While in college, Giovanni was a member of SNCC. Meeting H. Rap Brown in May of 1967 at the Detroit Conference of Unity and Art propelled her into the Black Arts Movement. In 1968, she published two volumes of poetry, Black Feeling, Black Talk and Black Judgment. Her third book Re: Creation followed in 1970. Her writing contained a diverse mix of angry militancy and personal reflection. Poems like "The Great Pax Whitie" challenging the injustice of racism, "And the word was death to all niggers" sat alongside celebrations of family life expressed in "Nikki Rosa": "Everybody is together and you and your sister have happy birthdays." Her audience widened when she took her poems and successfully recorded them with the gospel New York Community Choir on her 1971 debut album, Truth Is on Its Way. Her public performances increased at this point, culminating with an appearance on The Tonight Show with Johnny Carson in June 1972. A second album, Like a Ripple on a Pond, followed in 1973. Also in '73, a book of conversations between her and iconic writer James Baldwin was published.

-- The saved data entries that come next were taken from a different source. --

Relaxed structures from a DFT study of interstitial Cu at the inversion domain boundary of the type IDB* on (10-10) in InN (P63mc)

They can include metastable forms and reference structures, such as a clean host or a free molecule. Learned potentials proposed many of the starting structures, and made any amorphous part.

A guest at one site (CuIn144N144, charge +1), relaxed in r2SCAN:
289
Lattice="10.6427 0 0 0 11.4441 0 0 0 36.9844" pbc="T T T"
In 3.573 -0.001 0.935
In 0.011 5.715 0.939
In 3.559 5.717 0.932
In 7.104 5.722 0.938
N 0.017 9.269 0.949
N 3.564 9.274 0.943
N 7.107 9.272 0.949
In 0.017 11.439 0.944
In 7.114 11.442 0.946
N 0.01 3.546 0.96
N 3.567 3.548 0.96
N 7.106 3.553 0.955
In 1.795 8.573 1.949
N 1.797 0.684 1.962
N 5.342 0.69 1.974
N 8.889 0.683 1.982
In 1.79 2.851 1.959
In 5.341 2.858 1.98
In 8.874 2.851 1.964
N 1.787 6.403 1.97
N 5.327 6.411 1.965
N 8.881 6.407 1.969
In 5.332 8.582 1.958
In 8.882 8.578 1.95
In 5.349 0.014 4.016
In 8.901 0.003 4.026
N 1.789 3.53 4.027
N 5.351 3.538 4.046
N 8.874 3.526 4.03
In 1.8 5.698 4.001
In 5.314 5.706 3.994
In 8.868 5.692 3.995
N 1.8 9.252 4.012
N 5.325 9.286 4.012
N 8.893 9.276 4.008
In 1.824 11.425 3.991
N 3.576 0.68 5.049
In 0.015 2.831 5.007
In 3.567 2.843 5.042
N 0.006 6.366 5.017
N 7.098 6.448 4.977
In 0.019 8.525 4.965
In 3.57 8.567 5.033
In 7.107 8.608 4.991
N 0.058 0.636 5.053
N 7.124 0.689 5.065
In 7.124 2.863 5.104
N 3.556 6.395 5.059
In 6.941 5.892 7.014
In 0.195 11.191 7.046
In 3.602 0.017 7.106
N 3.516 3.532 7.101
N 10.572 3.553 7.118
N 6.989 3.711 7.103
In 3.53 5.693 7.109
In 0.031 5.787 7.066
N 0.037 9.064 7.068
N 7.093 9.217 7.079
N 3.547 9.295 7.079
In 7.118 11.42 7.101
Cu 9.643 1.925 7.464
N 8.973 0.303 8.097
N 1.823 0.646 8.112
N 5.372 0.684 8.113
In 1.751 2.872 8.113
In 5.3 2.895 8.116
N 1.77 6.344 8.137
N 5.244 6.459 8.132
In 1.838 8.542 8.116
In 5.3 8.652 8.12
In 8.866 8.691 8.127
N 8.818 6.15 8.184
In 8.647 3.903 8.449
In 8.875 0.754 10.196
In 1.775 0.668 10.279
In 5.325 0.68 10.283
N 1.748 2.879 10.268
N 5.303 2.887 10.276
N 8.814 2.959 10.335
In 1.76 6.386 10.307
In 5.302 6.425 10.294
N 1.772 8.597 10.266
N 5.327 8.634 10.274
N 8.868 8.625 10.252
In 8.853 6.472 10.381
N 3.55 0.006 11.278
N 7.129 0.049 11.255
N 10.618 0.042 11.258
In 0.002 3.564 11.311
In 3.525 3.558 11.269
N 3.539 5.725 11.288
N 7.067 5.741 11.298
N 10.629 5.729 11.301
In 0.006 9.322 11.256
In 3.543 9.287 11.274
In 7.093 9.331 11.268
In 7.021 3.573 11.361
In 3.544 0.712 13.335
In 7.099 0.707 13.333
In 10.634 0.708 13.329
N 3.535 2.88 13.322
N 10.631 2.876 13.343
In 3.538 6.431 13.344
N 3.542 8.598 13.319
N 7.095 8.616 13.306
N 10.636 8.613 13.299
N 7.074 2.872 13.375
In 7.076 6.449 13.359
In 10.639 6.445 13.357
N 1.767 0.016 14.337
N 5.32 0.016 14.337
N 8.867 0.016 14.346
N 8.858 5.745 14.347
In 1.768 9.29 14.346
In 5.315 9.291 14.347
In 8.867 9.293 14.349
In 1.767 3.565 14.363
In 5.294 3.567 14.378
In 8.861 3.574 14.369
N 1.766 5.736 14.352
N 5.308 5.738 14.356
In 1.768 0.702 16.398
In 5.318 0.701 16.399
In 8.865 0.705 16.402
N 1.768 2.871 16.399
N 5.31 2.87 16.41
N 8.863 2.875 16.403
In 1.769 6.427 16.409
In 5.313 6.428 16.412
In 8.862 6.427 16.409
N 1.768 8.596 16.386
N 5.318 8.597 16.387
N 8.866 8.596 16.387
N 3.543 0.009 17.411
N 7.091 0.011 17.413
N 10.639 0.01 17.413
In 3.538 3.561 17.434
In 7.088 3.562 17.429
In 10.638 3.562 17.429
N 3.54 5.732 17.42
N 7.089 5.732 17.417
N 10.637 5.732 17.417
In 3.543 9.284 17.418
In 7.092 9.286 17.419
In 10.639 9.285 17.42
In 3.545 0.696 19.467
In 7.092 0.697 19.468
In 10.641 0.697 19.469
N 3.543 2.866 19.471
N 7.092 2.867 19.467
N 10.64 2.867 19.467
In 3.544 6.421 19.474
In 7.092 6.42 19.472
In 10.64 6.42 19.472
N 3.545 8.59 19.459
N 7.093 8.59 19.459
N 10.64 8.59 19.46
N 1.772 0.005 20.483
N 5.319 0.005 20.482
N 8.867 0.006 20.483
In 1.77 3.558 20.494
In 5.318 3.558 20.493
In 8.866 3.558 20.492
N 1.77 5.728 20.486
N 5.318 5.727 20.486
N 8.866 5.728 20.485
In 1.772 9.28 20.487
In 5.319 9.28 20.486
In 8.867 9.28 20.487
In 1.774 0.693 22.537
In 5.321 0.693 22.536
In 8.869 0.693 22.537
N 1.773 2.863 22.536
N 5.321 2.863 22.535
N 8.869 2.863 22.534
In 1.773 6.416 22.539
In 5.321 6.416 22.539
In 8.869 6.416 22.539
N 1.774 8.586 22.53
N 5.322 8.586 22.529
N 8.869 8.586 22.53
In 0 9.281 23.547
In 3.548 9.281 23.547
In 7.095 9.281 23.547
N 0 0.003 23.552
N 3.548 0.003 23.552
N 7.095 0.003 23.552
In 0 3.559 23.551
In 3.548 3.559 23.551
In 7.095 3.559 23.551
N -0.001 5.726 23.554
N 3.547 5.726 23.554
N 7.095 5.726 23.554
In 0.003 0.69 25.609
In 3.55 0.69 25.609
In 7.098 0.69 25.609
N 0.003 2.854 25.597
N 3.55 2.854 25.597
N 7.098 2.854 25.597
In 0.002 6.412 25.611
In 3.55 6.412 25.611
In 7.098 6.412 25.611
N 0.003 8.576 25.594
N 3.55 8.576 25.594
N 7.098 8.576 25.594
N 1.776 0.014 26.597
N 5.324 0.014 26.597
N 8.872 0.014 26.597
In 1.776 3.53 26.595
In 5.324 3.53 26.595
In 8.872 3.53 26.595
N 1.776 5.736 26.598
N 5.324 5.736 26.598
N 8.871 5.736 26.598
In 1.777 9.253 26.592
In 5.324 9.253 26.592
In 8.872 9.252 26.592
In 1.78 0.035 28.756
In 5.328 0.035 28.756
In 8.876 0.035 28.755
N 1.78 3.55 28.755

As the decade progressed, Giovanni toned down her militant rhetoric and her writing focused more on domestic life. This shift was reflected in her third record, when producer Arif Mardin (Aretha Franklin, Roberta Flack) was brought in to oversee her 1975 The Way I Feel album. Mardin's smooth production style did, however, make for an interesting contrast when she reached back to her 1970 poem "Revolutionary Dreams" and combined it with Mardin's choir of singers and a large band. She recited:I used to dream militant dreams of taking over America, to show these white folks how it should be done, I used to dream radical dreams, of blowing everyone away with my perceptive powers of correct analysis…then I awoke and dug that if I dreamed natural dreams of being a natural woman...I would have a revolution.